Activity: Among the entries below, find every line that contains the string "aniso", then copy it.

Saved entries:
| compound | space group | theory | volume per atom [Å³/atom] |
|---|---|---|---|
| InHf6N4 | R-3m | GGA-PBEsol | 14.2 |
DFT results

Crystal	Symmetry	Functional	Remark	Result	experiment
HfTi2S6	R-3	r2SCAN	without LO-TO splitting	ω_max(Γ) 353 1/cm	-
LaRhAl4Si2	P4/mmm	PBEsol	-	electrical resistivity due to phonon scattering at 300 K along the least resistive direction 28.15 μΩ cm; maximum-to-minimum directional resistivity ratio 1.69; ρph(77 K) from Ziman's resistivity formula 4.45 μΩ cm; phonon-limited TCR at 300 K 0.38 % per K; Drude scattering time τ at 300 K 10.7 fs; ħω_p (PBEsol) 3.75 eV	-
BiOI	Pnma	r2SCAN+rVV10	without LO-TO splitting	ω_max(Γ) 497 1/cm	-
LiCaN	Pnma	r2SCAN	-	ε_elec from r2SCAN 5.27	-
ZrNbAs	I4/mmm	r2SCAN+rVV10	-	V/N 18.3 Å3/atom	-
NbC	R-3m	anisotropic Eliashberg theory in PBEsol	-	Tc (aniso. Eliashberg) 20.2 K	NbC (Fm-3m): superconducting temperature 11.5 K (by magnetic susceptibility, on a single crystal)
LiScZrRu	F-43m	anisotropic Eliashberg theory in PBEsol	-	Tc (aniso. Eliashberg) 0.4 K	-
K2Sn2Ge2O7	P-3m1	an independent-particle absorption spectrum (r2SCAN, shifted to HSE06's gap)	-	birefringence at a wavelength of 589 nm 0.144; index of refraction n for 589 nm light 1.97; theoretical absorption onset offset E_onset − Eg 0.75 eV	-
First-principles data

We ran r2SCAN+U on CsO2V [P2_12_12_1, no. 19] and found that its shear modulus G is 20 GPa and its elastic modulus is 52 GPa. When the (11-21) surface of CMn2 [P-31m, no. 162] is calculated with DFT (r2SCAN), the E_surf is 1.80 J/m^2. We ran DFT (r2SCAN) on Mg2MoN4W [P-6m2, no. 187] and found that its calculated density is 8.26 g cm⁻³, its energy above the lowest-energy combination of other phases is 0 meV per atom and its cohesion energy is 5.59 eV per atom. When substitutional As on the Se site in Be3CdSe4 [Pna2_1, no. 33] is calculated with r2SCAN+rVV10, against HSE06's band edges, the depth of the deepest CTL from the closest band edge is 1.02 eV, the acceptor ionization energy ΔE_A from the valence band edge is 1.02 eV, the classical barrier for nonradiative carrier capture is 4.27 eV and the acceptor-related photoluminescence band maximum ħω_max is 2.38 eV. We ran r2SCAN+D4 on Bi8Se [P-3m1, no. 164] and found that its magnetic moment per atom is 0.00 μ_B/atom. We ran DFT (r2SCAN) on B12Ga4Hf12Sn5 [P31m, no. 157] and found that its shear modulus G is 106 GPa and its elastic modulus is 258 GPa. We ran DFT (r2SCAN) on HK2S4SbZn [P-1, no. 2] and found that its formation energy is -0.92 eV per atom. When Li2ZrO3 (lithium zirconate) [Cmcm, no. 63] is calculated with DFT (r2SCAN), the magnetic moment per atom is 0.00 μ_B/atom. We ran DFT (r2SCAN) on AgAu2InO6Sc2 [C2/m, no. 12] and found that its formation energy is -2.04 eV per atom. When the (001) surface of TaReO6 [P21] is calculated with r2SCAN+rVV10, the VBM depth below vacuum is 7.93 eV. We ran DFT (r2SCAN) on CuGaTe4Zn2 [I-4, no. 82] and found that its shear modulus G is 27 GPa and its elastic modulus is 68 GPa. When HfZrCo2Si8Sb4 [I422] is calculated with DFT (r2SCAN), the formation energy is 0.14 eV per atom.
We ran LDA on hexagonal GeSe (germanium monoselenide) (space group P6₃mc) and found that its formation energy per atom is -0.1 eV atom⁻¹. In the lab, GeSe (Pnma) shows a formation enthalpy of -50.3 kJ/mol, or -0.26066 eV/atom (298.15 K).

We ran PBE+D3(BJ) on fluorite-type SrCl2 (space group Fm-3m) (started as fluorite) and found that its formation energy per atom is -2.6 eV atom⁻¹. Experimentally, it has a formation enthalpy of -828.4 kJ/mol (298 K).

When ZrNb7N8 (space group P2/m) is calculated with PET-OMat-S (machine-learned potential), the formation energy per atom is -1.0 eV atom⁻¹.

We ran PBE on tetragonal ordered Mn₃Sn₀.₅Ge₀.₅C (space group P4/mmm) and found that its formation energy per atom is 0.0 eV atom⁻¹.

When SnSi4C5 (space group R3m) is calculated with PET-OMAD-S+D3(BJ) (machine-learned potential), the formation energy per atom is 0.0 eV atom⁻¹.

We ran LDA on trigonal AgAuBr₂ (space group P3m1) (remark: doubtful: it includes the strain energy of another functional's geometry) and found that its formation energy per atom is -0.2 eV atom⁻¹.

We ran r2SCAN on monoclinic Si₄Ti₃V (space group Pm) and found that its formation energy per atom is -0.7 eV atom⁻¹.

We ran optB88-vdW on CoAuCu (space group P3m1) and found that its formation energy per atom is 0.3 eV atom⁻¹.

[HSEsol] Nb4B2SnAs in P-6m2, Ta substituting for Nb (site 1 of 2), 1 in 16: density of states within about 0.4 eV of the Fermi level = 0.275 states/eV per atom
[optB88-vdW] MgLa12In3 in P4/mmm, lanthanum-site hafnium (Hf_La) (site 2 of 5), 4.17% Hf (remark: doubtful: the cells may differ in a second way, such as a distortion that only some of them made, so their differences needn't come from the stated change): density of states within about 0.4 eV of the Fermi level = 1.289 states/eV per atom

{"formula": "AgAl", "sg": "I4mm", "case": "neutral Ag monovacancy (site 2 of 4), 24-atom cell, Al-rich", "xc": "PET-MAD-S 1.6 (machine-learned potential)", "defect formation energy [eV]": 0.77}
{"formula": "YV6Sn6", "sg": "P6/mmm", "xc": "OFR2", "density of states within about 0.4 eV of the Fermi level [states/eV per atom]": 0.614}
{"formula": "Bi2FeAlO6", "sg": "R-3", "case": "Cd substituting for Fe, 1 in 4", "xc": "DFT-r2SCAN", "remark": "not the ground state", "substitution energy [eV]": 2.18}
{"formula": "BaPdO3", "sg": "C2/m", "case": "(010) slab, 11.3 Å film", "xc": "DFT-HSE06", "calculated smallest direct gap [eV]": 2.943}
{"formula": "YSc2Al3N6", "sg": "P2/m", "xc": "DFT-r2SCAN", "remark": "doubtful: it includes the strain energy of another functional's geometry", "energy of formation [eV per atom]": -1.53}
{"formula": "HgZn2S3", "sg": "P21", "case": "(110) surface, 7.6 Å film", "xc": "DFT-r2SCAN", "surface energy [J/m²]": 0.36}
{"formula": "HPbOI", "sg": "C2/m", "case": "neutral I monovacancy, 32-atom cell, from the pure elements", "xc": "optB88-vdW", "remark": "doubtful: it includes the strain energy of another functional's geometry", "defect formation energy [eV]": 3.27}
{"formula": "Ca2Zn2As3", "sg": "P-1", "case": "neutral Ca monovacancy (6-fold site), 28-atom cell, from the pure elements", "xc": "DFT-PBEsol", "defect formation energy [eV]": 3.53}
{"formula": "MoZnInF6", "sg": "P312", "case": "(11-20) slab, 8.2 Å film", "xc": "DFT-HSE06", "largest spin moment on one atom [μB]": 1.993}
{"formula": "Th3NpO4Se4", "sg": "I4mm", "xc": "DFT-HSE06", "largest spin moment on one atom [μB]": 3.199}
{"formula": "NaYCo4O8", "sg": "F-43m", "case": "neutral Y-on-Co antisite, 28-atom cell, from the pure elements", "xc": "DFT (LDA)", "remark": "doubtful: it includes the strain energy of another functional's geometry", "defect formation energy [eV]": -5.85}
{"formula": "ordered In0.5Ga0.5O", "sg": "R-3m", "case": "(11-20) slab, 6.0 Å film", "xc": "DFT-r2SCAN", "mean distance to the nearest neighbour [Å]": 1.982, "distance between the film's outermost nuclei [Å]": 4.668, "shortest distance between two atoms [Å]": 1.838}
{"formula": "Hf4C3N", "sg": "P4/mmm", "case": "(110) slab, 4.6 Å film", "xc": "DFT-r2SCAN", "surface energy [J/m²]": 1.96}
{"formula": "AuGa2", "sg": "I4/mmm", "case": "under -1% of biaxial strain in the (001) plane", "xc": "rev-vdW-DF2", "density of states within about 0.4 eV of the Fermi level [states/eV per atom]": 0.291}
{"formula": "SrFeB", "sg": "P4/nmm", "case": "(100) slab, 3.7 Å film", "xc": "DFT-PBEsol", "mean distance to the nearest neighbour [Å]": 2.185, "distance between the film's outermost nuclei [Å]": 1.770, "shortest distance between two atoms [Å]": 1.862}
{"formula": "MoIrCo2", "sg": "P4/mmm", "xc": "DFT-PBEsol", "density of states within about 0.4 eV of the Fermi level [states/eV per atom]": 0.998, "spin polarisation near the Fermi level [%]": 2.97, "largest spin moment on one atom [μB]": 0.364}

Completed exercise:
NbC	R-3m	anisotropic Eliashberg theory in PBEsol	-	Tc (aniso. Eliashberg) 20.2 K	NbC (Fm-3m): superconducting temperature 11.5 K (by magnetic susceptibility, on a single crystal)
LiScZrRu	F-43m	anisotropic Eliashberg theory in PBEsol	-	Tc (aniso. Eliashberg) 0.4 K	-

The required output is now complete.